When Tidal was first launched back in 2014, it was promised to be a new kind of streaming service: one that promoted artists as major stakeholders and gave them a fair amount when it came to royalties. But Tidal never quite took off in the way it was expected to, and it wasn't long until stories of severely dwindling profits and corruption began to emerge from the Jay-Z fronted service.
Back in 2016, fans were left scratching their heads when Tidal claimed that Kanye West's latest album, The Life of Pablo, had been streamed 250 million times on it's platform in just ten days. This was despite the fact that Tidal only had 3 million subscribers at the time. According to calculations, that means that every Tidal subscriber would have had to play the Kanye album over eight times a day.
Norwegian newspaper Dagens Næringsliv looked into this phenomena in early 2017, and published alleged internal reports which stated that Tidal had been deliberately inflating their subscriber figures. According to them, the service in fact only had around 850 000 subscribers when they were claiming 3 million.
And now, a year later, DN has published yet another exposé of Tidal, this time claiming that subscriber figures weren't the only numbers being falsified. In a report published earlier this month, DN claimed that Tidal deliberately faked listener numbers for at least two of their major players (Beyoncé and Kanye West) by several million, and in turn gave royalties to those two artists at the expense of others who deserved them.
DN's report was based on an internal hard drive they received, which contained "billions of rows of [internal TIDAL data]: times and song titles, user IDs and country codes". They claim that the numbers in this hard drive match exactly with payments received by record labels. The newspaper approached several Tidal subscribers to verify the data, including Tiare Faatea who is listed as having played tracks from Beyoncé's Lemonade 180 times within 24 hours. Faatea denied the statistics; as did Geir Rakvaag, who apparently played tracks from Pablo 96 times in one day, including 54 times in the middle of the night.
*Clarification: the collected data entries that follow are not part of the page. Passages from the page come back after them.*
Crystal; Space group; Case; Method; Atomic volume [Å3/atom]; experiment
CsRb2NbSe3Te; Cm; +3% uniaxial strain along [010]; GGA-PBEsol; 38.2; -
CaWO4 (calcium tungstate); P2/c; -; GGA-PBEsol; 12.7; CaWO4 (I41/a): volume 13.04 Å³/atom (298 K, diffraction)
Cs2PdCl6 (cesium hexachloropalladate(IV)); Fm-3m; -; GGA-PBEsol; 29.2; -
magnesium vanadium sulfide MgV2S4; C2/m; -; SevenNet-l3i5 (machine-learned potential); 16.8; -
intermetallic MgTi5; P-6m2; -; WC; 17.5; -
Ti2Pd2GeSi; R3m; +1.2% biaxial strain in the (0001) plane; GGA-PBEsol; 16.9; -
titanium nickel silicide TiNi2Si2; Fmmm; -; GGA-PBEsol; 12.6; -
ScAgSeTe; R-3m; at 1.5 GPa; DFT-LDA; 22.9; -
Q: What does HSE06 give for a C atom (bonded to 2 C at 1.41 Å with an angle of 141°; 2.6 Å from the defect's centre; 2.8 Å into the 4H-SiC from the interface at the Si face (0001) of 4H-SiC) at a C vacancy with 3 N in place of 3 Si beside it (charge +3; 3.7 Å into the 4H-SiC from the interface at the Si face (0001) of 4H-SiC) in a stack of 4H-SiC with SiO2 films on its polar faces (remark: one small model of the interface; includes a wider rearrangement of the stack; atoms move off their sites)?
A: The q_IAO(C) in the ground state is 0.10 e.

Q: What does HSE06 give for a C atom (bonded to 3 Si at 1.82 to 1.85 Å and 1 Al at 2.33 Å; 0.0 Å from the defect's centre; 0.9 Å into the 4H-SiC from the interface at the C face (000-1) of 4H-SiC) at a C dangling bond (backed by three Si) (charge -1; 0.9 Å into the 4H-SiC from the interface at the C face (000-1) of 4H-SiC) in a stack of Al2O3 on 4H-SiC(0001) (remark: one small model of the interface)?
A: The q_IAO(C) in the ground state is -1.11 e.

1. Zr₃SnO₈ [P4̄3m]: r²SCAN+rVV10 bulk elastic modulus 229 GPa
2. cubic antiperovskite Ca₃BiN: a photodiode's simulation (drift-diffusion, with HSE06's gap and AMSET on r²SCAN's bands) photodiode 3 dB bandwidth 5.33 GHz, efficiency-bandwidth product 5.33 GHz, saturation current density J_sat 805.8 A/cm², quantum efficiency under 355 nm illumination 100 %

BaPbCo<sub>2</sub>O<sub>6</sub> (space group P-6m2), spins ferromagnetic by DFT (PBEsol) → calculated bandgap 0.00 eV
Ga<sub>3</sub>AlN<sub>2</sub>As<sub>2</sub> (space group Pm) by rSCAN → calculated bandgap 0.00 eV
U2NiZnSn2 (space group P-6m2), +2% biaxial strain in the (0001) plane by PBEsol+SOC → magnetic moment 0.77 Bohr magnetons per atom
BaSrIrO<sub>4</sub> (space group Cmmm) by r2SCAN meta-GGA → E − E(Cmcm ordering) -5.961 meV atom⁻¹
K2LiGaF6 (space group Fm-3m), at 5 GPa by HSE06+BSE → binding energy of the first direct exciton 2.183 eV, spectral position of the lowest-energy bright exciton 7.661 eV, real part of the complex refractive index at 589 nm with excitonic effects 1.528
Ce2ZrO6 (space group P-3m1) by DFT (PBEsol) (remark: without LO-TO splitting) → highest optical phonon frequency at Γ 562 1/cm
NaPbLaBr<sub>6</sub> (space group P3) by DFT (PBEsol) → calculated bandgap 3.05 eV
Ag<sub>2</sub>CdSnS<sub>4</sub> (space group Ama2) by GW (G₀W₀@HSE06) → calculated direct band gap 1.175 eV
ordered Ta<sub>0.5</sub>Nb<sub>0.5</sub>S<sub>2</sub> (space group P-3m1), +2% biaxial strain in the (0001) plane by HSE06+D3(BJ) → electronic density of states near the Fermi level (within about 0.4 eV) 0.591 states/eV per atom, E<sub>strain</sub> 12.10 meV atom⁻¹, half-trace of the in-plane stress tensor (compression negative) 5.389 GPa
TiTaRe<sub>4</sub> (space group F-43m) by SevenNet-0 (machine-learned potential) → v<sub>L</sub> (polycrystal) 4.677 km/s, speed of sound (shear waves, polycrystal) 1.651 km/s, Debye temperature from elastic wave velocities 219.3 K
Ir<sub>3</sub>Ni<sub>5</sub> (space group Cmmm) by BLYP → electronic density of states near the Fermi level (within about 0.2 eV) 1.439 states/eV per atom
Ir3PtNi2 (space group P3m1) by SevenNet-l3i5 (machine-learned potential) → mean atomic volume 13.9 Å³/atom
Calculated properties

| compound | symmetry | theory | surface energy σ [J m⁻²] |
|---|---|---|---|
| rhombohedral Zr2MnFe3 (10-17) surface | R-3m, #166 | DFT-r2SCAN | 2.39 |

First-principles data

According to r2SCAN+rVV10, the monoclinic HgReCl₆(133̄) surface [C2, #5] has an E_surf of 0.23 J m⁻². At the r2SCAN+U level, orthorhombic Ni₃HfO₅ [Cmcm, #63] shows a magnetic moment of 0.00 Bohr magnetons per atom. At the r2SCAN meta-GGA level, the cubic TaReOsAl(331) surface [F4̄3m, #216] shows an E_surf of 3.18 J m⁻². At the r2SCAN+rVV10 level, tetragonal Li₂SrF₄ [I4̄, #82] shows a computed band-gap energy of 7.90 eV. At the r2SCAN meta-GGA level, orthorhombic Ba₂Sc₂Se₅ [Pnma, #62] shows a calculated density of 4.77 g cm⁻³, an energy relative to competing phases of 80 meV/atom and a cohesive energy of the solid of 4.86 eV/atom. According to r2SCAN meta-GGA, tetragonal BaAl₂ZrO₆ [I4/mmm, #139] has a mean atomic volume of 10.6 A^3/atom. At the r2SCAN meta-GGA level, the monoclinic Lu₂TaMnC₃(001) surface [Cm, #8] shows an E_surf of 1.86 J m⁻². According to r2SCAN+rVV10, monoclinic BiGaZrO₅ [C2, #5] has a ΔEf of -2.51 eV/atom. At the r2SCAN+rVV10 level, ZnAl2GeSe6 [Fdd2] shows a magnetic moment of 0.00 Bohr magnetons per atom. According to r2SCAN meta-GGA, the cubic ZrFe₃Co₈Al₄(100) surface [Pm3̄m, #221] has an E_surf of 2.60 J m⁻². According to r2SCAN meta-GGA, monoclinic Zn₄BeO₅ [P2₁/c, #14] has a computed Eg^dir of 2.05 eV. According to r2SCAN meta-GGA, Sc2Ir2B [C2/m] has a mean atomic volume of 14.8 A^3/atom. According to r2SCAN+U, monoclinic Ni₂NbO₅ [Cc, #9] has a maximum magnetic moment on an individual atom of 1.58 Bohr magnetons, a magnetic polarization J of 0.00 T and a min(E_non-FM) − EFM of -4 meV per magnetic atom. According to r2SCAN+U+rVV10, TiSnO2 [P2/m] has a mean atomic volume of 14.9 A^3/atom. At the r2SCAN+rVV10, at 300 K with vibrations level, Ca2SnS4 [Pbam] shows a phonon-corrected volume V at 300 K from the r2SCAN meta-GGA of 22.87 A^3/atom. At the r2SCAN meta-GGA level, orthorhombic SrMgIn₂O₅ [Pbam, #55] shows a calculated density of 6.11 g cm⁻³, an energy relative to competing phases of 76 meV/atom and a cohesive energy of the solid of 4.83 eV/atom. At the r2SCAN+D4 level, monoclinic Bi₆Po₂Te₄Se₃ [C2/m, #12] shows a mean atomic volume of 33.7 A^3/atom. At the r2SCAN meta-GGA level, monoclinic La₅Al₁₂ [C2/m, #12] shows a bulk modulus of 62 GPa. According to r2SCAN meta-GGA, orthorhombic Ba₂Fe₂O₅ (dibarium ferrite) [Ama2, #40] has an energy relative to competing phases of 26 meV/atom. According to r2SCAN meta-GGA, the monoclinic MgB₂C₆(001) surface [P2₁/c, #14] has a vacuum work function of 3.08 eV. At the r2SCAN meta-GGA level, hexagonal Y₂Mg₄C₃Se [P6₃/mmc, #194] shows a magnetic moment of 0.00 Bohr magnetons per atom. According to r2SCAN meta-GGA, trigonal TaGaC [P3m1, #156] has a magnetic moment of 0.00 Bohr magnetons per atom. According to r2SCAN meta-GGA, the cubic HfMn₃Rh₄(211) surface [Im3̄m, #229] has a vacuum work function of 4.17 eV. At the r2SCAN+rVV10 level, K3TiMnFeAs4 [Aem2] shows a maximum magnetic moment on an individual atom of 4.02 Bohr magnetons, a magnetic polarization J of 0.00 T, a magnitude of the spin polarisation P at the Fermi energy of 0.00 % and a min(E_non-FM) − EFM of -166 meV per magnetic atom.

Simulation summary

GLLB-SC gives monoclinic K$_{4}$InBrCl$_{4}$ (#8) ((001) biaxial strain, ε = +2.4%) a calculated minimum direct band gap of 5.337 eV.

HSE gives KLiMoO4 (I-4) a calculated minimum direct band gap of 6.322 eV.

crystal  case  functional  remark  soft-mode frequency along a [cm-1]  soft-mode frequency along b [cm-1]  soft-mode frequency along c [cm-1]  soft-mode share of the ionic permittivity along a  soft-mode share of the ionic permittivity along b  soft-mode share of the ionic permittivity along c
rutile-type TiO2  (110) film at +2% biaxial strain, space group Ima2, the ideal rutile cell's axes a ≤ b  DFT (PBEsol)  the same calculation in r2SCAN+rVV10 missed its lab check; functionals disagree on how polar it is; the cell is polar, so this may be a frozen ferroelectric's response; r2SCAN+rVV10 missed a lab check of how strain shifts anatase's soft mode; undoped rutile TiO2 comes out much too soft  80  80  56  0.38  0.38  0.62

In their article, Dagens Næringsliv collaborated with the Norwegian University of Science and Technology, who determined that there was a manipulation of data which involved using genuine accounts to play more than 150 million The Life of Pablo tracks at 2 a.m. and 5 a.m. on set days. “According to the logs, every single user supposedly listened to a large number of tracks at precisely the same second in time,” they said. A similiar method was utilised for Lemonade.
While buffing up play counts isn't the worst thing in the world, the fact that Tidal based their royalty payments on these falsified figures is definitely cause for concern. In 2016, Tidal paid Sony Music $2.5 million for Lemonade royalties and €3.2 million in royalties for The Life of Pablo. This is money that should at least in part have gone to other artists on the streaming service, including Madonna, Alicia Keys and Daft Punk.
Tidal has strongly denied all all of Dagens Næringsliv's claims, but we highly doubt this will be the last we hear of the saga.